Tuesday, March 6, 2012

'Help' and, well, Untitled, I guess...

Wow, it has been forever. The last time I posted was February 25th. It's not like I exactly have a crew of adoring fans here, but still. I didn't want this to turn into one of those blogs I eventually let rot into nonexistence. I have a ton of those. The good thing about this one is that it has the topic of poetry, which I write a lot of, and then want to post.
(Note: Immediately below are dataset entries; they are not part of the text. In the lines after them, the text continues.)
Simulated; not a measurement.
{"formula": "Ca2Cu3O5", "space_group": "Immm", "property": "infrared spectrum", "method": {"name": "r²SCAN, from the harmonic vibrations at Γ and the Born charges, with those charges from Berry phases, and with the electronic permittivity in HSE06", "program": "dft", "known_error": "In our tests of r²SCAN on 200 measured infrared and Raman lines of 41 crystals, half of the frequencies were within 1.6% and nine in ten within 7%, soft ones worst, but no intensity was compared with a measurement; none of those tests was on a magnet."}, "notes": ["In our tests HSE06's electronic permittivity was 5% below the measured one in MnO, and 7 to 25% below PBEsol+U's in four oxides.", "By symmetry, the optical modes are 4Ag + 4B2g + 4B3g, seen in Raman spectra alone; and 5B1u + 5B2u + 5B3u, seen in infrared spectra alone.", "Only a few kinds of bond are examined in naming a mode's motion, so it may also stretch others.", "The magnetic order has less symmetry than the atoms, and the modes are averaged over its domains, so any splitting that it causes is left out.", "The lines are at their harmonic, transverse frequencies, and a negative one is imaginary. Stability away from Γ wasn't calculated. Intensities are areas, averaged over directions and for a mole of the formula as it's written. A relative one has the largest as 100, and is null where symmetry forbids the line. Brackets give the direction of the field that is absorbed. Only the main shares of the kinetic energy are given.", "The remaining notes are on the crystal's structure and ground state.", "r²SCAN can choose the wrong magnetic order, or give one to a crystal that really has none."], "caution": "Some of these results are doubtful; see the notes after them.", "values": {"infrared_active_lines": 15, "strongest_line_cm-1": null, "as_calculated_for_the_unstable_structure": {"strongest_line_cm-1": 334, "its_intensity_km_per_mol": 1247, "total_intensity_km_per_mol": 6545, "highest_polar_longitudinal_frequency_cm-1": 709, "lines": [{"frequency_cm-1": -172, "symmetry": "B3u (∥ a)", "relative_intensity": 71, "raman_active": false, "kinetic_energy": "O 59%, Cu 40%", "motion": "stretches Cu–O"}, {"frequency_cm-1": -160, "symmetry": "B2g", "relative_intensity": null, "raman_active": true, "kinetic_energy": "O 57%, Cu 43%", "motion": "stretches Cu–O"}, {"frequency_cm-1": 85, "symmetry": "B2g", "relative_intensity": null, "raman_active": true, "kinetic_energy": "O 42%, Ca 39%, Cu 18%"}, {"frequency_cm-1": 94, "symmetry": "B3u (∥ a)", "relative_intensity": 6, "raman_active": false, "kinetic_energy": "O 50%, Cu 42%"}, {"frequency_cm-1": 136, "symmetry": "B3u (∥ a)", "relative_intensity": 0, "raman_active": false, "kinetic_energy": "O 78%, Cu 20%"}, {"frequency_cm-1": 152, "symmetry": "B2u (∥ b)", "relative_intensity": 0, "raman_active": false, "kinetic_energy": "Cu 71%, O 16%"}, {"frequency_cm-1": 154, "symmetry": "B3g", "relative_intensity": null, "raman_active": true, "kinetic_energy": "Ca 67%, Cu 23%"}, {"frequency_cm-1": 173, "symmetry": "B3u (∥ a)", "relative_intensity": 22, "raman_active": false, "kinetic_energy": "Ca 56%, Cu 29%, O 15%"}, {"frequency_cm-1": 176, "symmetry": "B2g", "relative_intensity": null, "raman_active": true, "kinetic_energy": "Ca 53%, O 24%, Cu 23%"}, {"frequency_cm-1": 210, "symmetry": "B1u (∥ c)", "relative_intensity": 20, "raman_active": false, "kinetic_energy": "Ca 58%, Cu 30%"}, {"frequency_cm-1": 213, "symmetry": "Ag", "relative_intensity": null, "raman_active": true, "kinetic_energy": "Cu 89%"}, {"frequency_cm-1": 214, "symmetry": "B2u (∥ b)", "relative_intensity": 20, "raman_active": false, "kinetic_energy": "Ca 63%, Cu 31%"}, {"frequency_cm-1": 215, "symmetry": "B3g", "relative_intensity": null, "raman_active": true, "kinetic_energy": "Cu 60%, Ca 30%"}, {"frequency_cm-1": 226, "symmetry": "B2g", "relative_intensity": null, "raman_active": true, "kinetic_energy": "O 77%, Cu 15%"}, {"frequency_cm-1": 240, "symmetry": "Ag", "relative_intensity": null, "raman_active": true, "kinetic_energy": "Ca 91%"}, {"frequency_cm-1": 245, "symmetry": "B1u (∥ c)", "relative_intensity": 20, "raman_active": false, "kinetic_energy": "Cu 67%, Ca 18%, O 16%"}, {"frequency_cm-1": 246, "symmetry": "B3u (∥ a)", "relative_intensity": 38, "raman_active": false, "kinetic_energy": "O 75%, Cu 15%"}, {"frequency_cm-1": 312, "symmetry": "B3g", "relative_intensity": null, "raman_active": true, "kinetic_energy": "O 93%"}, {"frequency_cm-1": 325, "symmetry": "B2u (∥ b)", "relative_intensity": 48, "raman_active": false, "kinetic_energy": "O 85%"}, {"frequency_cm-1": 334, "symmetry": "B1u (∥ c)", "relative_intensity": 100, "raman_active": false, "kinetic_energy": "O 75%, Cu 25%", "motion": "stretches Cu–O"}, {"frequency_cm-1": 350, "symmetry": "Ag", "relative_intensity": null, "raman_active": true, "kinetic_energy": "O 98%", "motion": "stretches Cu–O"}, {"frequency_cm-1": 423, "symmetry": "B1u (∥ c)", "relative_intensity": 9, "raman_active": false, "kinetic_energy": "O 86%"}, {"frequency_cm-1": 566, "symmetry": "Ag", "relative_intensity": null, "raman_active": true, "kinetic_energy": "O 95%", "motion": "stretches Cu–O"}, {"frequency_cm-1": 570, "symmetry": "B2u (∥ b)", "relative_intensity": 38, "raman_active": false, "kinetic_energy": "O 83%, Cu 17%", "motion": "stretches Cu–O"}, {"frequency_cm-1": 590, "symmetry": "B2u (∥ b)", "relative_intensity": 97, "raman_active": false, "kinetic_energy": "O 87%", "motion": "stretches Cu–O"}, {"frequency_cm-1": 594, "symmetry": "B1u (∥ c)", "relative_intensity": 35, "raman_active": false, "kinetic_energy": "O 88%", "motion": "stretches Cu–O"}, {"frequency_cm-1": 621, "symmetry": "B3g", "relative_intensity": null, "raman_active": true, "kinetic_energy": "O 88%", "motion": "stretches Cu–O"}]}}, "structure": {"cell": {"a": 3.154, "b": 3.844, "c": 18.49}, "sites": [["Ca", "4i", 0, 0, 0.3965], ["Cu", "2a", 0, 0, 0], ["Cu", "4i", 0, 0, 0.2087], ["O", "2d", 0.5, 0, 0.5], ["O", "4i", 0, 0, 0.1031], ["O", "4j", 0.5, 0, 0.2904]], "relaxed_in": "r²SCAN", "starting_structure": "a calculated one from the Open Quantum Materials Database"}, "ground_state": {"method": "r²SCAN", "program": "dft", "energy_above_hull_meV_per_atom": 62, "magnetic_order": "antiferromagnetic"}, "notes_on_the_results": {"notes": ["The second strongest line, at 590 cm⁻¹, is 97% as strong as the strongest, so a small error could make them change places. No line or strength counts as a value, since the structure is unstable.", "The Born charges, as means over directions and each element's atoms, are 2.48 for Ca, 2.12 for Cu and −2.26 for O. A line's dipole needn't follow from the mean Born charges, since their principal values run from 0.27 to 2.67 for Cu and from −3.25 to −1.56 for O.", "An imaginary frequency means that in r²SCAN the crystal would distort along that vibration. Moving the atoms along the vibration at 172i cm⁻¹ would lower the space group to Imm2.", "The remaining notes are on the crystal's structure and ground state.", "Another structure of this formula, one built by analogy in space group Cmmm, lies 34 meV per atom below the crystal.", "Without a U, the gap in r²SCAN of a compound with moments on an open d shell can be several times too narrow."]}, "run_times": {"this_property": ["r²SCAN finite-difference Γ-point phonons with their ground state (20 atoms, 216 k-points, spin-polarised): 9.3 min on 16 vCPUs (AMD EPYC).", "r²SCAN single point with Berry-phase polarisation, 17 runs (20 atoms, 8×8×8 k-mesh, spin-polarised): 28 s to 2.6 min each on 16 vCPUs (AMD EPYC), summing to 33 min.", "HSE06 single point (20 atoms, 40 k-points, spin-polarised): 47 s on 16 vCPUs (AMD EPYC).", "HSE06 DFPT permittivity and Born charges with their ground state (20 atoms, 40 k-points, further k-points of its own for the field's response, spin-polarised): 6.8 min on 32 vCPUs (AMD EPYC).", "Together these used 15 vCPU-hours."]}}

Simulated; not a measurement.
{"formula": "SrRhO3", "space_group": "Pnma", "property": "orbital make-up of the electronic states", "method": {"name": "r²SCAN, with Löwdin's projections of the states", "program": "our DFT code", "known_error": "In our tests on 61 crystals, our DFT code and VASP agreed within 0.05 eV on a centre and 1 point on a share nine times in ten, but another choice of orbitals often changes a share by 10 to 60% of itself, and typically moves a centre by 0.1 eV, or by 0.3 for an early metal's d and 0.7 for a metal's p."}, "notes": ["Our DFT code projects the states on free atoms' orbitals, made orthogonal by Löwdin's method, and our own script averages over energy, so counts and shares are approximate.", "A shell's centre is the mean energy of the middle 80% of its filled states, over all its element's atoms, and its marks are the means around their 10% and 90% points. Its count includes its share of the bonds, so a formally empty shell has one too.", "What a shell has below the lowest energy that is counted, as in the 2s bands of N, O and F, is left out, so its count can be short.", "Energies are from the Fermi level, and states are counted down to −12 eV. A shell may have gaps between its marks, so its centre is a mean and needn't be a level. Weight in a distant band can pull a mark far out, and the centre too.", "Densities of states are of both spins, and are converged to about 5%, except beside narrow peaks and in dips. Those at the Fermi level are averaged over about 0.1 eV, so beside a steep edge they take in its tail.", "The rest of the states lies in shells that aren't named, such as most elements' outer s, or in no orbital, as between the atoms. Most metals' empty p shells aren't projected on, so their neighbours' counts and shares take in part of that weight.", "The empty d shell of Sr is projected on for the shares, and not for the counts.", "The d shell of Sr is wide enough to take in part of the neighbours' states, so its weight at the Fermi level can be too high.", "The remaining notes are on the crystal's structure and ground state.", "Without a U, r²SCAN can turn an insulating oxide or halide with moments into a metal.", "r²SCAN can give a metal moments that are too large, or that the real one lacks, and can choose the wrong order."], "caution": "The crystal's structure or ground state is in some doubt; see the notes after the results.", "structure": {"cell": {"a": 5.564, "b": 7.85, "c": 5.554}, "sites": [["Sr", "4c", 0.0358, 0.25, 0.4942], ["Rh", "4a", 0, 0, 0], ["O", "4c", 0.489, 0.25, 0.5697], ["O", "8d", 0.2095, 0.5358, 0.7094]], "relaxed_in": "r²SCAN", "starting_structure": "a calculated one from the Materials Project"}, "values": {"filled_shells": {"Rh 4d": {"electrons_per_atom": 7.0, "centre_eV": -3.51, "lower_mark_eV": -6.4, "upper_mark_eV": -0.4}, "O 2p": {"electrons_per_atom": 5.0, "centre_eV": -3.38, "lower_mark_eV": -6.1, "upper_mark_eV": -0.9}}, "states_at_the_fermi_level_per_eV_per_atom": 0.41, "mean_states_per_eV_per_atom_in_ranges_from_the_fermi_level": {"−1.5 to 0 eV": 0.62, "−0.3 to 0 eV": 0.52, "0 to 0.3 eV": 0.35, "0 to 1.5 eV": 0.26}, "shares_at_the_fermi_level_percent": {"Rh 4d": 53, "O 2p": 42, "Sr 4d": 2, "the rest": 3}, "states_at_the_fermi_level_per_eV_per_atom_of_its_element": {"Sr 4d": 0.047, "Rh 4d": 1.09, "O 2p": 0.29}}, "ground_state": {"method": "r²SCAN", "program": "our DFT code", "energy_above_hull_meV_per_atom": 19, "magnetic_order": "ferromagnetic"}, "notes_on_the_results": {"notes": ["Within 1.5 eV of the Fermi level the density of states, per eV and atom and averaged over about 0.1 eV, is highest (1.05) at −0.40 eV. It stays above half of that from −0.97 to −0.18 eV. Within 1.5 eV of the Fermi level it is lowest (0.12) at +0.65 eV.", "The remaining notes are on the crystal's structure and ground state.", "The crystal lies 19 meV per atom above another structure of this formula, one built by analogy with a form of CaRhO₃, in space group Cmcm.", "The ground state leaves out spin–orbit coupling, which is strong on Rh, and can change or remove the moments, and with them the order and any gap."]}, "run_times": {"this_property": ["Our DFT code, r²SCAN single point with density of states, 2 runs (20 atoms, 245 k-points, 1,296-point k-mesh for the density of states, spin-polarised): 78 to 91 s each on 16 vCPUs (AMD EPYC).", "Of these, the runs added for the analysis of the shells (methods run: r²SCAN) used 21 vCPU-minutes.", "Of these, the runs added for the analysis of the Fermi level (methods run: r²SCAN) used 24 vCPU-minutes.", "A calculation may also rest on runs that weren't added for it."]}}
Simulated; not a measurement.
{"formula": "K4ScPu3O12", "space_group": "I4/m", "property": "magnetic ground state among collinear orders", "method": {"name": "r²SCAN+U (U = 1 eV on Pu)", "program": "dft", "known_error": "Our tests don't give its error for the magnetic order of a compound of Np or Pu, and it can choose the wrong order, or give one to a crystal that really has none."}, "notes": ["The moments are spins alone, and a site's is that within a sphere whose radius is about 0.4 of its atom's shortest bond.", "A label such as Pu2 counts that element's sites, in the structure's order.", "The values with spin–orbit coupling rest on a further run, with no atom moved and the spins started along c. All the others leave it out. A small change in an actinide's spin doesn't show that the coupling matters little.", "The moments on plutonium are the spins alone, without the orbital moment, which opposes the spin and is usually as large or larger. The real moments on plutonium, and their order, may be quite different, or they may vanish.", "With spin–orbit coupling a gap in r²SCAN+U is usually too narrow, so it needn't be nearer the real one than the gap without.", "With a U, an order of the f orbitals can distort a crystal far more than it really does."], "caution": "Some of these results are doubtful; see the notes after them.", "values": {"magnetic_order": "ferrimagnetic", "kind_of_order_is_decided_in_this_method": true, "net_moment_μB_per_formula_unit": 1.0, "magnetisation_T": 0.039, "site_moments_μB": {"Pu2": 2.06, "Pu1": -2.74, "O4": -0.05, "O1": -0.06, "O3": -0.13, "O2": 0.05}, "with_spin_orbit": {"sizes_of_spin_moments_μB": {"Pu": {"from": 1.87, "to": 2.54}}, "net_spin_moment_μB_per_formula_unit": 0.9}, "without_it_on_the_same_k_points": {"sizes_of_spin_moments_μB": {"Pu": {"from": 2.06, "to": 2.74}}, "net_spin_moment_μB_per_formula_unit": 1.0}, "list_of_orders": [{"order": "spins opposed in half of the Pu2–Pu2 pairs at 4.20 Å, 3/4 of the Pu1–Pu2 pairs at 4.20 Å and half of the Pu2–Pu2 pairs at 5.95 Å", "energy_meV_per_magnetic_atom": -1.5}, {"order": "spins opposed in none of the Pu2–Pu2 pairs at 4.20 Å, half of the Pu1–Pu2 pairs at 4.20 Å and all of the Pu2–Pu2 pairs at 5.95 Å", "energy_meV_per_magnetic_atom": -1.4}, {"order": "spins opposed in none of the Pu2–Pu2 pairs at 4.20 Å, half of the Pu1–Pu2 pairs at 4.20 Å and none of the Pu2–Pu2 pairs at 5.95 Å", "energy_meV_per_magnetic_atom": -0.9}, {"order": "spins opposed in all of the Pu2–Pu2 pairs at 4.20 Å, all of the Pu1–Pu2 pairs at 4.20 Å and none of the Pu2–Pu2 pairs at 5.95 Å", "energy_meV_per_magnetic_atom": -0.5}, {"order": "the ground state's order (spins opposed in none of the Pu2–Pu2 pairs at 4.20 Å, all of the Pu1–Pu2 pairs at 4.20 Å and none of the Pu2–Pu2 pairs at 5.95 Å)", "energy_meV_per_magnetic_atom": -0.5}, {"order": "parallel spins", "energy_meV_per_magnetic_atom": 0}]}, "structure": {"cell": {"a": 8.392, "c": 8.399}, "sites": [["K", "8f", 0.25, 0.25, 0.25], ["Sc", "2a", 0, 0, 0], ["Pu", "2b", 0, 0, 0.5], ["Pu", "4c", 0, 0.5, 0], ["O", "4d", 0, 0.5, 0.25], ["O", "4e", 0, 0, 0.2527], ["O", "8h", 0.0014, 0.261, 0], ["O", "8h", 0.2444, 0.5053, 0]], "relaxed_in": "r²SCAN+U (U = 1 eV on Pu)", "starting_structure": "a calculated one from the Alexandria database"}, "ground_state": {"method": "r²SCAN+U", "program": "dft", "energy_above_hull_meV_per_atom": 52}, "notes_on_the_results": {"notes": ["By their coarse meshes of k-points, the list's energies can be several meV off.", "The crystal's structure is within 0.1 Å of space group Im-3m.", "The crystal's relaxation began in space group Im-3m with 20 atoms in the primitive cell, and didn't keep that symmetry.", "Spins are opposed in all of the Pu1–Pu2 pairs at 4.20 Å and in none of the Pu2–Pu2 pairs at 4.20 Å. The pairs that O bridges at over 140° are Pu–O–Pu at 4.20 Å (178 to 180°), 2/3 opposed.", "This is the lowest state found from 21 collinear starts. The list's distances and energies, per Pu, are from rougher runs with fewer k-points, on the structure relaxed from parallel spins. With the two compared states relaxed and with the full k-points, this state lies 3.3 meV per Pu below parallel spins. The order that is lowest in the list ends 0.9 meV per Pu above this one. The list leaves out further states, from −0.6 up.", "The electrons with a U may settle in several states, and this is the lowest that a search found in this cell. The orbitals with a U have less symmetry than the starting structure, and the atoms were free to follow. A run that starts from free atoms' orbitals, with high parallel spins, ends instead in a metal. That lies 14 meV per atom above the lowest state that a search of the orbitals finds, with both on a starting guess that a learned potential had relaxed and DFT hadn't."]}}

OK, the first one is about someone who wants to commit suicide and gets some annoying help or someone suggests to call a suicide hotline or whatever... UPDATE FROM THE FUTURE: a hypothetical person. Not everything I write is about me, ya know. :)

Help


Do you need help?
You’re the sort of person that needs help
There’s something deeply,
deeply
wrong with you.
Everyone would be better off without you
Do you need help?
Yes, you do
You’re crazy
Crazy crazy crazy
Do you like the sound of that?
Crazy?
Gone crackers?
Gone bananas?
Driven mad?
I think you need help
I think you should seek help right now
Instead of wasting time on
the chemistry work
You need a lot of help
It’s no wonder no one likes you
No one pays attention to you
If you don’t want to be ignored anymore
we can help you a lot
I know a great way
To make everyone stop ignoring you!
Do you need help
Figuring out how to die?

'Kay, right now I've been studying for Chem for the last ten minutes (we have a really difficult test on stoichiometry today) so let me post the next poem quickly. It's about not being part of the crowd that's obsessed with grades and colleges, and just letting myself be free to be myself.

Not Sure of a Title
Sorry
Sorry I shattered your
perfect crystal-ball world
Sorry I pierced the
pretty spun glass
until the cracks began to show
and spread
in spidery black lines
and then crash
crack
A thousand little dusty white pieces
all over the floor
Cough
I coughed when the dust rose
in perfect little white steam-clouds
Sorry I coughed
because the smoke was pretty
but it filled my lungs and I know
it’s unhealthy to let myself swallow
and then cough
hack
A cloud of steam in your eyes
to show you I’m not you
Boom
Boom went the world when I stomped
on the perfect grassy green ground
I don’t like your little
manufactured pretty world
I am not part of
your ivy-climb crowd
‘Cause I once was there
And I sang too loud
But I won’t turn
back
A trail of footsteps in my wake
all over the ground

I love this poem personally; I wrote it in economics yesterday (instead of, like, paying attention to economics, my least favorite class) and so yeah. 
Oh, and I just realized my poem 'Help' kinda indicates that people who commit suicide just want attention. I know that's not true. That's not what the poem's supposed to say. Not exactly sure what it's supposed to say; I wrote it in chemistry when I was feeling really crappy, so it's just my feelings spilling onto paper (or a Pages document, I guess).
ANYWAY. Got molar masses to convert, so I'll post more later.